According to Motherboard, Furie has taken legal action against a slew of popular alt-right figureheads who have made use of his character, including Mike Cernovich, Richard Spencer, and r/The_Donald, the subreddit where thousands of Trump supporters gather.

Furie and his lawyer, Louis Tompros, have been using DMCA takedown to get unflattering uses of Pepe removed from social media and from sites like Amazon, where bad rapper and mace recipient Baked Alaska used Pepe on the cover of his self-published book. Tompros told Motherboard that the subreddit r/The_Donald uses Pepe as a mascot to get people to subscribe, and that Cernovich has used a 3-D model of Pepe in a video mocking Hillary Clinton. (As of this afternoon, r/The_Donald appears to have removed Pepe from the forum.)
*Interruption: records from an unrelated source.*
First-principles data

When wurtzite SiC ((0001) biaxial strain, ε = +1.5%) is calculated with GGA-PBE (remark: without LO-TO splitting), the highest Γ-point phonon frequency is 801 1/cm. Experimentally, unstrained SiC (3-layer polytype, F-43m) has a highest zone-centre phonon of 795 cm⁻¹ (Raman).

DFT results

DFT (PBEsol) gives GeSiS4 (space group I-4) a bulk elastic modulus of 24 GPa. optB88-vdW gives CsCl-type AgZn a bulk elastic modulus of 87 GPa.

Computed values

Within LDA on r2SCAN+rVV10 geometries, a free-standing Hf0.5Zr0.5O2 slab (parent phase: monoclinic P21/c, orientation: (111), cation layers: 8) (alternating Hf and Zr planes, in-plane lattice parameters relaxed, as-cut areas used, clean surfaces) (remark: not checked against measurements) is found to have a surface energy γ (mean of both faces) of 1.50 J/m^2, an energy with respect to the bulk monoclinic (P21/c) phase of 286.0 meV per cation and an absolute value of the vacuum-level discontinuity across the film of 0.03 eV.

a free-standing (100) film of 6 cation layers cut from antipolar orthorhombic (Pbca) HfO2 (indexed on a 10.0 × 5.2 × 5.0 Å cell, with 4 H2O taken up on each face per 26 Å² cell) was studied in PBEsol on r2SCAN+rVV10 geometries (remark: the same calculation in r2SCAN+rVV10 missed its lab check), where its surface energy γ (mean of both faces, relative to the crystal and free H2O at 0 K) equals -1.06 J/m^2 and its reaction energy per H2O taken up by the bare film (negative if exothermic) equals -1.236 eV.

Within LDA on r2SCAN+rVV10 geometries, a free-standing ZrO2 slab (parent phase: monoclinic P21/c, orientation: (-101), cation layers: 8) (substitutional NH on O sites, 1 per side per 35 Å² cell) (remark: not checked against measurements) is found to have a surface energy γ (mean of both faces, relative to the crystal and free NH3 and H2O at 0 K) of 2.03 J/m^2, an energy above the monoclinic bulk (space group P21/c), with NH3 and H2O referenced to the free molecules at 0 K of 559.2 meV per cation and an energy per O-to-NH exchange on the clean film by reaction with NH3 and loss of H2O (products minus reactants) of 1.124 eV.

Furie’s forward march is just one front of the war to liberate Pepe — Apple has put down a blanket ban on using the character in its App Store — and his tactic of using copyright law is being adopted more widely in efforts to make it just a little bit more of a pain to create alt-right or otherwise hateful content online. Last week, after the popular video-game streamer PewDiePie was recorded saying the N-word on a stream, a video-game developer filed DMCA to get video of PewDiePie playing their game removed from YouTube. Weaponizing DMCA notices is about to become a lot more prominent as a reprisal tactic, but its full implications are yet unknown. The web has long been built on copyright infringement, but that infringement is defined by laws crafted before the rise of YouTube and mainstream social media. Now, that broad unspoken agreement is being pushed to its breaking point.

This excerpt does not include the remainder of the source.